Celeron

Nikolas Britton nikolas.britton at gmail.com
Mon Jun 13 17:13:02 GMT 2005


On 6/13/05, Andreas Davour <ante at update.uu.se> wrote:
> On Mon, 13 Jun 2005, Nikolas Britton wrote:
> 
> > On 6/7/05, Nosehouse <nosehouse at yahoo.com> wrote:
> >> Hello FreeBSD :D
> >> A question and I'm out: I have an old pc, running on a 300 MHz Intel Celeron CPU, on an Intel MOBO. Now, what platform should I choose from your site: Alpha, i386? And also for and AMD Athlon XP 2600+ with an Asus A7V600-X, what distribution?
> >> Thanks!
> >>
> >>
> >
> > FreeBSD is an operating system, Linux is a distribution.
> 
> Nope. Linux is an operating system kernel, as is FreeBSD. The latter
> also happens to be the name of the operating environment.
> 
> SuSE Linux, RedHat Linux or Debian GNU/Linux is distributions.

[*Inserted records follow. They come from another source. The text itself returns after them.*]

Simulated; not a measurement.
{"formula": "SbXe2F9", "space_group": "Cc", "property": "orbital make-up of the electronic states", "method": {"name": "r²SCAN+rVV10, with Löwdin's projections of the states", "program": "our DFT code", "known_error": "In our tests on 61 crystals, our DFT code and VASP agreed within 0.05 eV on a centre and 1 point on a share nine times in ten, but another choice of orbitals often changes a share by 10 to 60% of itself, and typically moves a centre by 0.1 eV, or by 0.3 for an early metal's d and 0.7 for a metal's p."}, "notes": ["Our DFT code projects the states on free atoms' orbitals, made orthogonal by Löwdin's method, and our own script averages over energy, so counts and shares are approximate.", "A shell's centre is the mean energy of the middle 80% of its filled states, over all its element's atoms, and its marks are the means around their 10% and 90% points. Its count includes its share of the bonds, so a formally empty shell has one too.", "What a shell has below the lowest energy that is counted, as in the 2s bands of N, O and F, is left out, so its count can be short.", "Energies are from the valence-band top, and states are counted down to −12 eV, or −17 for Sb 5s. A shell may have gaps between its marks, so its centre is a mean and needn't be a level. Weight in a distant band can pull a mark far out, and the centre too.", "The shares of the highest filled and the lowest empty state are means over any states that are degenerate with them. Those within 0.3 eV can differ, since a flatter band nearby can outweigh that state.", "The rest of the states lies in shells that aren't named, such as most elements' outer s, or in no orbital, as between the atoms.", "These states are calculated without spin–orbit coupling, which would split Sb 5p and Xe 5p.", "The remaining notes are on the crystal's structure and ground state.", "In a crystal of molecules, the gap in r²SCAN+rVV10 was typically 35 to 45% narrower than by G₀W₀ in our tests.", "With spin–orbit coupling a gap in r²SCAN+rVV10 is usually too narrow, so it needn't be nearer the real one than the gap without."], "structure": {"cell": {"a": 14.197, "b": 8.089, "c": 9.732, "beta": 130.21}, "sites": [["Sb", "4a", 0, 0.1249, 0], ["Xe", "4a", 0.1724, 0.4174, 0.5299], ["Xe", "4a", 0.3054, 0.0954, 0.9556], ["F", "4a", 0.0349, 0.1041, 0.5516], ["F", "4a", 0.0674, 0.1642, 0.2399], ["F", "4a", 0.0891, 0.461, 0.8068], ["F", "4a", 0.1602, 0.158, 0.0769], ["F", "4a", 0.2825, 0.2935, 0.7877], ["F", "4a", 0.3354, 0.0796, 0.6153], ["F", "4a", 0.3404, 0.3989, 0.4255], ["F", "4a", 0.4355, 0.4099, 0.2613], ["F", "4a", 0.4691, 0.1453, 0.4492]], "relaxed_in": "r²SCAN+rVV10", "starting_structure": "a calculated one from the Materials Project"}, "values": {"filled_shells": {"Sb 5s": {"electrons_per_atom": 0.6, "centre_eV": -7.06, "lower_mark_eV": -7.1, "upper_mark_eV": -7.0}, "Sb 5p": {"electrons_per_atom": 0.8, "centre_eV": -3.92, "lower_mark_eV": -4.2, "upper_mark_eV": -2.5}, "Xe 5p": {"electrons_per_atom": 4.6, "centre_eV": -1.84, "lower_mark_eV": -5.3, "upper_mark_eV": -0.1}, "F 2p": {"electrons_per_atom": 5.5, "centre_eV": -2.18, "lower_mark_eV": -4.6, "upper_mark_eV": -0.7}}, "shares_within_0.3_eV_of_the_valence_band_top_percent": {"Xe 5p": 57, "F 2p": 42, "the rest": 1}, "shares_within_0.3_eV_of_the_conduction_band_bottom_percent": {"Xe 5p": 62, "F 2p": 30, "the rest": 8}, "shares_of_the_highest_filled_state_percent": {"Xe 5p": 56, "F 2p": 43, "the rest": 1}, "shares_of_the_lowest_empty_state_percent": {"Xe 5p": 63, "F 2p": 29, "the rest": 8}}, "ground_state": {"method": "r²SCAN+rVV10", "program": "our DFT code", "energy_above_hull_meV_per_atom": 0, "magnetic_order": "none"}, "run_times": {"this_property": ["Our DFT code, r²SCAN+rVV10 single point with density of states (24 atoms, 4×4×4 k-mesh, 9×9×9 k-mesh for the density of states): 2.9 min on 16 vCPUs (AMD EPYC)."]}}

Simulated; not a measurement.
{"formula": "RhAu4Zn5", "space_group": "P4/mmm", "property": "plasma frequency and Fermi velocity", "method": {"name": "r²SCAN", "program": "The DFT code and BoltzTraP2 26.3.1", "known_error": "In our tests on 28 metals, its plasma frequencies missed the measured ones by 13% in the median and were mostly too high, most of all in the magnets Fe and FeSn, at 1.7 and 2.6 times the measured."}, "notes": ["BoltzTraP2 interpolated the bands from 2189 irreducible k-points. The sums over the Fermi surface are at 300 K, without spin–orbit coupling. The plasma frequency is Drude's, unscreened. All electrons are taken to have one mean free path λ, which isn't calculated. Correlations that make electrons heavier are left out."], "structure": {"cell": {"a": 3.062, "c": 16.144}, "sites": [["Rh", "1a", 0, 0, 0], ["Au", "2g", 0, 0, 0.1905], ["Au", "2g", 0, 0, 0.3975], ["Zn", "1d", 0.5, 0.5, 0.5], ["Zn", "2h", 0.5, 0.5, 0.0875], ["Zn", "2h", 0.5, 0.5, 0.2939]], "relaxed_in": "r²SCAN", "starting_structure": "a calculated one from the Alexandria database"}, "values": {"plasma_frequency_eV": 7.04, "rms_fermi_velocity_1e5_m_per_s": 10.9, "resistivity_times_mean_free_path_1e-16_ohm_m2": 11.1, "lowest_plasma_frequency_eV": 6.22, "highest_plasma_frequency_eV": 7.42, "resistivity_times_mean_free_path_along_best_axis_1e-16_ohm_m2": 10.0, "resistivity_times_mean_free_path_along_worst_axis_1e-16_ohm_m2": 14.3}, "ground_state": {"method": "r²SCAN", "program": "dft", "energy_above_hull_meV_per_atom": 21, "magnetic_order": "none"}, "notes_on_the_results": {"notes": ["The plasma frequency is 7.42 eV in the ab plane and 6.22 along c, with a root mean square of 7.04. On their own k-mesh, these sums have 0.24 states per eV and atom at the Fermi level.", "The resistivity times λ is 10.0 × 10⁻¹⁶ Ω m² in the ab plane and 14.3 along c, with a harmonic mean of 11.1."]}, "run_times": {"this_property": ["r²SCAN single point with band energies (10 atoms, 324 k-points, bands at 63 k-points): 20 s on 4 vCPUs (AMD EPYC).", "r²SCAN single point with band energies, 9 runs (10 atoms, 324 k-points): from 11 s (bands at 144 k-points) to 23 s (bands at 891 k-points) on 16 vCPUs (AMD EPYC), summing to 2.5 min.", "BoltzTraP2, band interpolation and Boltzmann transport, 5 runs (10 atoms, 9 bands): from 14 s (63 irreducible k-points) to 53 s (2,189 irreducible k-points) on 4 vCPUs (AMD EPYC), summing to 2.1 min.", "Together these used 50 vCPU-minutes."]}}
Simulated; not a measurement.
{"formula": "Mg3RuGa2", "space_group": "Immm", "property": "plasma frequency and Fermi velocity", "method": {"name": "r²SCAN", "program": "The DFT code and BoltzTraP2 26.3.1", "known_error": "In our tests on 28 metals, its plasma frequencies missed the measured ones by 13% in the median and were mostly too high, most of all in the magnets Fe and FeSn, at 1.7 and 2.6 times the measured."}, "notes": ["BoltzTraP2 interpolated the bands from 955 irreducible k-points. The sums over the Fermi surface are at 300 K, without spin–orbit coupling. The plasma frequency is Drude's, unscreened. All electrons are taken to have one mean free path λ, which isn't calculated. Correlations that make electrons heavier are left out."], "values": {"plasma_frequency_eV": 4.81, "rms_fermi_velocity_1e5_m_per_s": 6.65, "resistivity_times_mean_free_path_1e-16_ohm_m2": 15.4, "lowest_plasma_frequency_eV": 3.75, "highest_plasma_frequency_eV": 6.02, "resistivity_times_mean_free_path_along_best_axis_1e-16_ohm_m2": 10.5, "resistivity_times_mean_free_path_along_worst_axis_1e-16_ohm_m2": 21.0}, "structure": {"cell": {"a": 3.275, "b": 4.374, "c": 14.832}, "sites": [["Mg", "2a", 0, 0, 0], ["Mg", "4j", 0.5, 0, 0.1832], ["Ru", "2c", 0.5, 0.5, 0], ["Ga", "4j", 0.5, 0, 0.371]], "relaxed_in": "r²SCAN", "starting_structure": "a calculated one from the Alexandria database"}, "ground_state": {"method": "r²SCAN", "program": "dft", "energy_above_hull_meV_per_atom": 37, "magnetic_order": "none"}, "notes_on_the_results": {"notes": ["The plasma frequency is 6.02 eV along b, 4.38 along a and 3.75 along c, with a root mean square of 4.81. On their own k-mesh, these sums have 0.35 states per eV and atom at the Fermi level.", "The resistivity times λ is 10.5 × 10⁻¹⁶ Ω m² along b, 19.3 along a and 21.0 along c, with a harmonic mean of 15.4."]}, "run_times": {"this_property": ["r²SCAN single point with band energies (6 atoms, 405 k-points, bands at 142 k-points): 12 s on 4 vCPUs (AMD EPYC).", "r²SCAN single point with band energies, 4 runs (6 atoms, 405 k-points): from 7 s (bands at 320 k-points) to 10 s (bands at 955 k-points) on 16 vCPUs (AMD EPYC), summing to 33 s.", "BoltzTraP2, band interpolation and Boltzmann transport, 3 runs (6 atoms, 4 bands): from 11 s (312 irreducible k-points) to 12 s (955 irreducible k-points) on 4 vCPUs (Intel Xeon), summing to 35 s.", "Together these used 12 vCPU-minutes."]}}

When I say "operating system" I mean a "complete system". What good is
a kernel if you have no way to make it do something?

Windows  = Kernel + GUI + System tools + User tools
OS-X = Kernel + GUI + System tools + User tools
FreeBSD = Kernel + CLI + System tools + User tools

With Windows, OS-X, FreeBSD, and the other BSDs you don't update this
tool or that shell  or even the kernel when it becomes out of date,
you update the whole system. The OS is managed by one party.

Linux = Kernel
SuSE, RedHat, Debian, etc. = Linux + 3rd party shell + 3rd party
system tools + 3rd party user tools

Those are distributions that "bundle" the Linux Kernel with other peoples stuff.

You could call GNU/Linux an operating system but I wouldn't, not after
being introduced to an engineered system like FreeBSD. FreeBSD is to
Linux as Gold is to Lead, there very similar but one is worthless.